The answer must be the complete listing, reproduced exactly.

INFORMATION SHOWN =
────

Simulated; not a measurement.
{"series": "Thermal ALD from Co(iPr-dad)2 and SiH3Cl", "what_changes": "the film or its face", "about": "These values are gathered from the members' own records, and the series may have further members that aren't given here. A pair of members is compared in the methods that have both. The methods disagree on it if two put it in opposite orders, each by more than any stated margin, and it's otherwise too close to tell if one is within that margin. Signs are counted likewise. A percentage is null where the mean size is within the margin. Agreement between methods doesn't show that they're right.", "quantities": [{"quantity": "the lowest temperature at which the precursor by itself goes on depositing its metal, or a carbide, nitride, oxide or phosphide of it, in K", "methods_and_checks": ["Our own mean-field simulations of thermal ALD on one face of the film, every 25 °C from 50 to 650 °C, with rate constants from plane-wave DFT: rev-vdW-DF2's structures and vibrations, and each functional's single points. Doses are 10 Pa of the precursor for 2 s and 100 Pa of each co-reactant for 10 s. optB88-vdW is close kin to rev-vdW-DF2, and RPBE has no dispersion, which can give a molecule a false barrier to landing. The model has only the film's own surface and buries free carbon only where a quantity says so, so it can miss the decomposition that ends a real window. It assumes that by-products never return, so that an uphill cycle can run, that a dose of Si or B limits itself, and that just one layer of a compound film can react in a cycle, and mixes freely. It also assumes that H and a co-reactant's own species don't crowd the precursor's, though in DFT's layers they do. Many windows rest on that, so a note gives rev-vdW-DF2's value with shared crowding where it differs. Each cycle has its own list of steps, whose choice can change a carbon-bearing precursor's growth hundreds of times, and decide whether there is any. A full layer can jam, since a step's products need their whole size in it, which can give a false lack of growth. Growth can be very sensitive to those sizes: making one residue 7% smaller cut one cycle's a hundredfold, and giving fragments that differ only in H their own sizes, in place of one, moved some onsets by over 200 K, in several functionals alike. Growth counts as the film's where it's near its composition, the precursor doesn't go on depositing with its residues, 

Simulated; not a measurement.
{"formula": "Tl2PuSe3", "space_group": "C2/m", "property": "magnetic ordering temperature, exchange couplings and magnons", "method": {"name": "r²SCAN+rVV10 fit to collinear orders' energies, with a classical Monte Carlo", "program": "The DFT code and UppASD 6.0.2", "known_error": "Our tests had too few crystals with such spins to give its error."}, "notes": ["The couplings are from the energies of collinear orders, with the relaxed crystal held. 16 runs were made, in cells of up to 24 atoms. The k-meshes have 54 to 125 points.", "The Curie–Weiss temperature is much rougher than an ordering temperature, and can have the wrong sign where couplings compete.", "With the same couplings, quantum spins S would have mean-field and Curie–Weiss temperatures (S + 1)/S times as large as these classical ones.", "The remaining notes are on the crystal's structure and ground state.", "A partly filled 5f shell has several states in r²SCAN, and a calculation can end in one that is up to 0.1 eV per atom above the lowest, with another gap and another ranking of the magnetic orders.", "r²SCAN puts the filled 5f levels of plutonium too high and the empty ones too low, so the real gap may be much wider than r²SCAN's.", "r²SCAN+rVV10 can choose the wrong magnetic order, or give one to a crystal that really has none."], "caution": "Some of these results are doubtful; see the notes after them.", "structure": {"cell": {"a": 7.564, "b": 12.654, "c": 7.826, "beta": 107.29}, "sites": [["Tl", "2a", 0, 0, 0], ["Tl", "2d", 0, 0.5, 0.5], ["Tl", "4g", 0, 0.3481, 0], ["Pu", "4h", 0, 0.1694, 0.5], ["Se", "4i", 0.1963, 0, 0.7015], ["Se", "8j", 0.2381, 0.1866, 0.2795]], "relaxed_in": "r²SCAN+rVV10", "starting_structure": "a calculated one from the Alexandria database"}, "values": {"neel_temperature_K": null}, "ground_state": {"method": "r²SCAN+rVV10", "program": "dft", "energy_above_hull_meV_per_atom": 15, "magnetic_order": "antiferromagnetic"}, "notes_on_the_results": {"notes": ["The fit is too poor for any of the figures below to be given as a value. Such a misfit comes from couplings of more than two spins, from orbitals that are filled differently in different orders, or from longer couplings than could be fitted.", "They are fitted to E = −Σ J e·e over pairs of unit vectors, so a positive J favours parallel spins. There are 7 couplings, out to 8.4 Å, which take in those of longer bonds. Of the couplings, 5 are too small to tell from none, and taken as none. The fit misses the energies by 2.4 meV per spin, where those energies span 37 meV per spin. The spins are Pu 4.0 μB, by the orders' net moments. In this method it is a metal, whose couplings can reach much further than these cells show, so the fit is rougher than an insulator's. Spin–orbit coupling is left out, and the functional describes the f moments of Pu badly, so what follows may be far from the truth.", "The chief couplings in meV, each with the first atom's number of such neighbours: Pu–Pu +16.7 (1 at 4.29 Å), +7.4 (2 at 4.29 Å).", "All of one atom's couplings add up to: Pu +31.5 meV.", "In the model this order is stable against every small turn, so no spiral, canting or other order lies lower.", "In a classical Monte Carlo (UppASD) it orders at 39 K, against 122 K in mean field. In one direction its order has next to no stiffness, since its layers or chains are hardly coupled or since couplings cancel, and a lone layer or chain of such spins never quite orders. So the Monte Carlo's figure is only an estimate: the temperature at which the order spreads across the finite sample that was simulated, or across one of its layers. Whether and where the real crystal orders would depend on its anisotropy and on quantum fluctuations, which are left out. The Curie–Weiss temperature is +122 K.", "Magnons, by UppASD's linear spin-wave theory without anisotropy: their band is 31 meV wide, and a softer mode lies below the long waves, so no speed is given for them. The higher magnons would be broadened by the electrons' spin flips.", "The remaining notes are on the crystal's structure and ground state.", "The ground state's moments on plutonium are the spins alone, without the orbital moments that spin–orbit coupling brings. The real moments on plutonium, and their order, may be quite different, or they may vanish.", "The ground state's band edges weren't searched for again with spin–orbit coupling, so its gap with that may be too wide."]}, "run_times": {"this_property": ["r²SCAN+rVV10 single point, 13 runs (spin-polarised): from 1.7 min (24 atoms, 63 k-points) to 11 min (24 atoms, 75 k-points) on 16 vCPUs, summing to 52 min.", "r²SCAN+rVV10 single point, 3 runs (24 atoms, spin-polarised): from 11 min to 31 min (both of those: 75 k-points) on 32 vCPUs (Intel Xeon), summing to 69 min.", "r²SCAN+rVV10 single point, with its SCF unconverged, 2 runs (24 atoms, spin-polarised): 6.4 min (75 k-points) and 9.8 min (60 k-points) on 16 vCPUs.", "UppASD, classical Heisenberg Monte Carlo temperature scan with the model's ground state and spin waves (4 spins and 6 couplings per cell, supercells of some thousands of spins): 35 s on 16 vCPUs (AMD EPYC).", "Together these used 55 vCPU-hours."]}}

────

TASK SOLUTION =
Simulated; not a measurement.
{"series": "Thermal ALD from Co(iPr-dad)2 and SiH3Cl", "what_changes": "the film or its face", "about": "These values are gathered from the members' own records, and the series may have further members that aren't given here. A pair of members is compared in the methods that have both. The methods disagree on it if two put it in opposite orders, each by more than any stated margin, and it's otherwise too close to tell if one is within that margin. Signs are counted likewise. A percentage is null where the mean size is within the margin. Agreement between methods doesn't show that they're right.", "quantities": [{"quantity": "the lowest temperature at which the precursor by itself goes on depositing its metal, or a carbide, nitride, oxide or phosphide of it, in K", "methods_and_checks": ["Our own mean-field simulations of thermal ALD on one face of the film, every 25 °C from 50 to 650 °C, with rate constants from plane-wave DFT: rev-vdW-DF2's structures and vibrations, and each functional's single points. Doses are 10 Pa of the precursor for 2 s and 100 Pa of each co-reactant for 10 s. optB88-vdW is close kin to rev-vdW-DF2, and RPBE has no dispersion, which can give a molecule a false barrier to landing. The model has only the film's own surface and buries free carbon only where a quantity says so, so it can miss the decomposition that ends a real window. It assumes that by-products never return, so that an uphill cycle can run, that a dose of Si or B limits itself, and that just one layer of a compound film can react in a cycle, and mixes freely. It also assumes that H and a co-reactant's own species don't crowd the precursor's, though in DFT's layers they do. Many windows rest on that, so a note gives rev-vdW-DF2's value with shared crowding where it differs. Each cycle has its own list of steps, whose choice can change a carbon-bearing precursor's growth hundreds of times, and decide whether there is any. A full layer can jam, since a step's products need their whole size in it, which can give a false lack of growth. Growth can be very sensitive to those sizes: making one residue 7% smaller cut one cycle's a hundredfold, and giving fragments that differ only in H their own sizes, in place of one, moved some onsets by over 200 K, in several functionals alike. Growth counts as the film's where it's near its composition, the precursor doesn't go on depositing with its residues, 

Simulated; not a measurement.
{"formula": "Tl2PuSe3", "space_group": "C2/m", "property": "magnetic ordering temperature, exchange couplings and magnons", "method": {"name": "r²SCAN+rVV10 fit to collinear orders' energies, with a classical Monte Carlo", "program": "The DFT code and UppASD 6.0.2", "known_error": "Our tests had too few crystals with such spins to give its error."}, "notes": ["The couplings are from the energies of collinear orders, with the relaxed crystal held. 16 runs were made, in cells of up to 24 atoms. The k-meshes have 54 to 125 points.", "The Curie–Weiss temperature is much rougher than an ordering temperature, and can have the wrong sign where couplings compete.", "With the same couplings, quantum spins S would have mean-field and Curie–Weiss temperatures (S + 1)/S times as large as these classical ones.", "The remaining notes are on the crystal's structure and ground state.", "A partly filled 5f shell has several states in r²SCAN, and a calculation can end in one that is up to 0.1 eV per atom above the lowest, with another gap and another ranking of the magnetic orders.", "r²SCAN puts the filled 5f levels of plutonium too high and the empty ones too low, so the real gap may be much wider than r²SCAN's.", "r²SCAN+rVV10 can choose the wrong magnetic order, or give one to a crystal that really has none."], "caution": "Some of these results are doubtful; see the notes after them.", "structure": {"cell": {"a": 7.564, "b": 12.654, "c": 7.826, "beta": 107.29}, "sites": [["Tl", "2a", 0, 0, 0], ["Tl", "2d", 0, 0.5, 0.5], ["Tl", "4g", 0, 0.3481, 0], ["Pu", "4h", 0, 0.1694, 0.5], ["Se", "4i", 0.1963, 0, 0.7015], ["Se", "8j", 0.2381, 0.1866, 0.2795]], "relaxed_in": "r²SCAN+rVV10", "starting_structure": "a calculated one from the Alexandria database"}, "values": {"neel_temperature_K": null}, "ground_state": {"method": "r²SCAN+rVV10", "program": "dft", "energy_above_hull_meV_per_atom": 15, "magnetic_order": "antiferromagnetic"}, "notes_on_the_results": {"notes": ["The fit is too poor for any of the figures below to be given as a value. Such a misfit comes from couplings of more than two spins, from orbitals that are filled differently in different orders, or from longer couplings than could be fitted.", "They are fitted to E = −Σ J e·e over pairs of unit vectors, so a positive J favours parallel spins. There are 7 couplings, out to 8.4 Å, which take in those of longer bonds. Of the couplings, 5 are too small to tell from none, and taken as none. The fit misses the energies by 2.4 meV per spin, where those energies span 37 meV per spin. The spins are Pu 4.0 μB, by the orders' net moments. In this method it is a metal, whose couplings can reach much further than these cells show, so the fit is rougher than an insulator's. Spin–orbit coupling is left out, and the functional describes the f moments of Pu badly, so what follows may be far from the truth.", "The chief couplings in meV, each with the first atom's number of such neighbours: Pu–Pu +16.7 (1 at 4.29 Å), +7.4 (2 at 4.29 Å).", "All of one atom's couplings add up to: Pu +31.5 meV.", "In the model this order is stable against every small turn, so no spiral, canting or other order lies lower.", "In a classical Monte Carlo (UppASD) it orders at 39 K, against 122 K in mean field. In one direction its order has next to no stiffness, since its layers or chains are hardly coupled or since couplings cancel, and a lone layer or chain of such spins never quite orders. So the Monte Carlo's figure is only an estimate: the temperature at which the order spreads across the finite sample that was simulated, or across one of its layers. Whether and where the real crystal orders would depend on its anisotropy and on quantum fluctuations, which are left out. The Curie–Weiss temperature is +122 K.", "Magnons, by UppASD's linear spin-wave theory without anisotropy: their band is 31 meV wide, and a softer mode lies below the long waves, so no speed is given for them. The higher magnons would be broadened by the electrons' spin flips.", "The remaining notes are on the crystal's structure and ground state.", "The ground state's moments on plutonium are the spins alone, without the orbital moments that spin–orbit coupling brings. The real moments on plutonium, and their order, may be quite different, or they may vanish.", "The ground state's band edges weren't searched for again with spin–orbit coupling, so its gap with that may be too wide."]}, "run_times": {"this_property": ["r²SCAN+rVV10 single point, 13 runs (spin-polarised): from 1.7 min (24 atoms, 63 k-points) to 11 min (24 atoms, 75 k-points) on 16 vCPUs, summing to 52 min.", "r²SCAN+rVV10 single point, 3 runs (24 atoms, spin-polarised): from 11 min to 31 min (both of those: 75 k-points) on 32 vCPUs (Intel Xeon), summing to 69 min.", "r²SCAN+rVV10 single point, with its SCF unconverged, 2 runs (24 atoms, spin-polarised): 6.4 min (75 k-points) and 9.8 min (60 k-points) on 16 vCPUs.", "UppASD, classical Heisenberg Monte Carlo temperature scan with the model's ground state and spin waves (4 spins and 6 couplings per cell, supercells of some thousands of spins): 35 s on 16 vCPUs (AMD EPYC).", "Together these used 55 vCPU-hours."]}}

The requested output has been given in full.